Is there an easy way to deal with this?
This is not a problem if the programs are giving probabilistic outputs, but that's a different class of programs than used in classical Solomonoff induction.
↑ comment by Lucius Bushnaq (Lblack) · 2025-02-13T14:44:24.601Z · LW(p) · GW(p)
I do use programs that give probabilistic outputs here. See claim 1 and the setup section.
I am fairly sure that there is a version of Solomonoff induction where the programs themselves output probabilities, and it's equivalent in the limit to the version where programs output binary answers. I think it's called 'stochastic' Solomonoff induction, or something like that.
I hadn't actually realised how load-bearing this might be for the proof until you pointed it out though. Thank you.
comment by Matthias Dellago (matthias-dellago) · 2025-02-11T15:43:20.574Z · LW(p) · GW(p)
Very nice! Alexander and I were thinking about this after our talk as well. We thought of this in terms of the kolmogorov structure function and I struggled with what you call Claim 3, since the time requirements are only bounded by the busybeaver number. I think if you accept some small divergence it could work, I would be very interested to see.

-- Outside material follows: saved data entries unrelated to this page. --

Estimated by a model fitted to DFT

Calculations on Pt migration by the interstitial mechanism in BAs (F-43m) (zinc-blende, charge 0) with estimated DFT (r2SCAN) yield a migration barrier of 1.21 eV.
Calculations on F interstitial migration in CdTe (F-43m, cubic) (zinc-blende, charge state -1) with estimated DFT (r2SCAN) yield a migration barrier of 0.91 eV.
Calculations on vacancy-mediated Lu diffusion on the Al sublattice in AlN (P63mc, hexagonal) (wurtzite, charge state -3) with ML-estimated DFT (r2SCAN) yield a migration barrier of 2.81 eV.
Calculations on vacancy-mediated Sn diffusion on the Mg sublattice in MgO (Fm-3m, cubic) (rock-salt, charge state -2) with ML-DFT (r2SCAN) yield a migration barrier of 2.36 eV.
With ML-predicted hybrid DFT (HSE06), we obtain for Ti interstitial migration in BeO (P63mc, hexagonal) (wurtzite, charge state +2) a migration barrier of 1.67 eV.
Calculations on vacancy-mediated I diffusion on the N sublattice in GaN (P63mc, hexagonal) (wurtzite, charge state +3) with surrogate DFT (r2SCAN) yield a migration barrier of 4.05 eV.
With ML-DFT (r2SCAN), we obtain for vacancy-mediated O diffusion on the P sublattice in GaP (F-43m, cubic) (zinc-blende, charge state 0) a migration barrier of 2.75 eV.
Calculations on vacancy-mediated Mo diffusion on the Zn sublattice in ZnTe (F-43m, cubic) (zinc-blende, charge state -1) with estimated DFT (r2SCAN) yield a migration barrier of 1.51 eV.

Replies from: Lblack↑ comment by Lucius Bushnaq (Lblack) · 2025-02-11T16:03:56.530Z · LW(p) · GW(p)
For claim 3, I think we just want to assume that the process we are trying to predict doesn’t have time requirements that are too large for us to make a prediction we are happy with. I think this has to be an assumption about the data we make because it is just genuinely not true of many processes we can conceive of, and I don’t think deep learning would work to predict those processes. Many parts of the real world we care about just turn out to be the efficiently predictable.

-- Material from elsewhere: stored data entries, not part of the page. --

Approximate values: calculated results with some random noise added.

Approximate LDA (VASP, on a learned potential's structure, mesh ang: 32) energy of segregation per defect for a Σ3(111) Rh GB with S inserted in cavity 1: -0.5 eV.
If you need the binding energy (positive = bound) for (Y_La–O_i)[2-] formed from Y_La[0] + O_i[2-] for an Y_La-O_i pair in A-type lanthana, approximate r²SCAN gives about 0.41 eV.
With exchange and correlation described by approximate HSE, the binding energy (positive = bound) for neutral defects for a Hf_Si-V_Si pair in quartz (silica) (P3_221) (remark: Hf_Si–v_Si can rearrange into a lower defect) is 2.25 eV.
Turning to Ca migration by the interstitial mechanism in GeO2 (P42/mnm, rutile, charge +2), the approximate r²SCAN upper bound to the energy barrier for migration in three dimensions amounts to 0.60 eV.
Note on a Ba3Co electrode on hafnium oxide (remark: a learned potential made the glass; doubtful): hole barrier height with approximate r²SCAN with HSE06 band edges is about 4.40 eV.
The approximate r²SCAN data give the formation energy of a vacancy for gold-vacancy-assisted migration of gold-site rhenium in fcc gold as about 0.7 eV.
With the approximate r²SCAN+rVV10 with HSE06 band edges functional, the conduction band offset Ec(film) − Ec(substrate) for a tetragonal copper(I) sulfide (102)/rhombohedral indium monoselenide (0001) junction works out to 1.08 eV.
If you need the conduction band offset Ec(top layer) − Ec(bottom layer) for 1L-ZrSeS/1L-molybdenum ditelluride, approximate r²SCAN+rVV10 with HSE06 band edges gives about -0.86 eV.
In this work, the minimum energy found with respect to the nearest pair for charge +1 and defect–defect distance 3.75 Å for an Y_Zr-V_O pair in baddeleyite (zirconium dioxide) at the approximate r²SCAN level is about 0.36 eV.
We report the approximate r²SCAN activation energy for diffusion (Ea) for copper-vacancy-assisted migration of copper-site gold in fcc copper as about 1.97 eV.
Here the (2+/0) level's depth below the conduction band minimum for a B_Mg-B_Mg pair in rock-salt magnesium oxide is given by approximate HSE as about 3.33 eV.
Next is an O_C-O_C pair in diamond (carbon), where approximate HSE puts the (0/-) level's depth below the conduction band minimum at 1.1 eV.
The entry for substitutional Bi on Ge or Si sites at the Ge/Si0.25Ge0.75(001) interface (1.59×10¹⁴ per cm²) (remark: the alloy is an ordered stand-in) records the approximate r²SCAN E_seg (from bulk Ge) as -0.02 eV.
The approximate HSE06 with spin–orbit coupling valence band offset Ev(first layer) − Ev(second layer) for the Ga0.8125In0.1875Sb/AlSb0.8125As0.1875 heterojunction, strained to InAs (001) is 0.84 eV.
The entry for a H_i center in wurtzite aluminum nitride records the approximate r²SCAN metastable (0/-) level relative to the valence band maximum as 1.85 eV.
Estimated by a model fitted to DFT

crystal  space group  case  functional  remark  result
monoclinic HfO2  P21/c  nearest-neighbour configuration of interstitial Be and one W atom in place of a host Hf atom  surrogate HSE06  -  binding energy of the 0 complex 0.47 eV
4H-SiC  P63mc  phosphorus in place of one carbon atom paired with a chromium atom at an interstitial site  ML-predicted HSE06  shallow levels aren't counted  ε(+1/0) above the valence band maximum 2.52 eV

Replies from: matthias-dellago↑ comment by Matthias Dellago (matthias-dellago) · 2025-02-11T21:18:49.285Z · LW(p) · GW(p)
"Many parts of the real world we care about just turn out to be the efficiently predictable."

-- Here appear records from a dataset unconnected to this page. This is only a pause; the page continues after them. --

Estimated by a model fitted to DFT

wurtzite AlN [P63mc], C on Al's site next to Li on Al's site by ML-predicted hybrid DFT (HSE06) (remark: shallow levels aren't counted) → transition level above valence band (+1/0) 0.91 eV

Approximate values: calculated results with some random noise added.

Question: For the orthorhombic ZnCl2(110)/tetragonal YVO4(110) heterojunction, what is the VBM of ZnCl2 relative to YVO4 in approximate r2SCAN+rVV10 with HSE06 band edges? Answer: 0.82 eV.
Here the n-type Schottky barrier height for tetragonal TiAl3(112) on monoclinic Ta2O5(100) (remark: this method failed a lab check: a barrier's change between two metals on one substrate) is given by approximate r2SCAN+rVV10 with HSE06 band edges as 0.35 eV.
Checked the approximate DFT (r2SCAN) change in band lineup (In0.25Ga0.75N minus GaN) for an interstitial chlorine atom at the interface of In0.25Ga0.75N grown on (0001)-oriented GaN (2.85×10¹⁴ per cm²) and got 0.97 eV.
The approximate DFT (r2SCAN) number for the change in band lineup (AlN minus GaN) of H as an interstitial at the interface of AlN on GaN(0001) (2.85×10¹⁴ per cm²) is about -0.1 eV.
System: PbTiO3/Sr0.5Pb0.5TiO3 on SrTiO3(001); functional: approximate dielectric-dependent hybrid+SOC; VBM of PbTiO3 relative to Sr0.5Pb0.5TiO3: about -0.05 eV.
Approximate DFT (r2SCAN) diffusion activation energy Q for migration of the Cu_{Ni}–V_{Ni} pair in fcc nickel: 2.60 eV.
Estimated E_bind (positive if bound) for neutral defects for a complex of Be incorporated on the Al sublattice and Zn incorporated on the Al sublattice in wurtzite aluminum nitride (approximate hybrid DFT (HSE06)): about 0.3 eV.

I had a dicussion about exactly these 'pockets of computational reducibility' today. Whether they are the same as the more vague 'natural abstractions', and if there is some observation selection effect going on here.
comment by Max Hennick (max-hennick-1) · 2025-02-11T20:17:41.857Z · LW(p) · GW(p)
So I have been playing around with some similar ideas but from a symbolic dynamics perspective. In that setting one can define a free energy over strings. There also exists a fractal dimension related to compressibility. The free energy and this fractal dimension are seemingly related through SI, and I suspect this fractal dimension is related to the LC. Happy to share if you think this might be useful for you.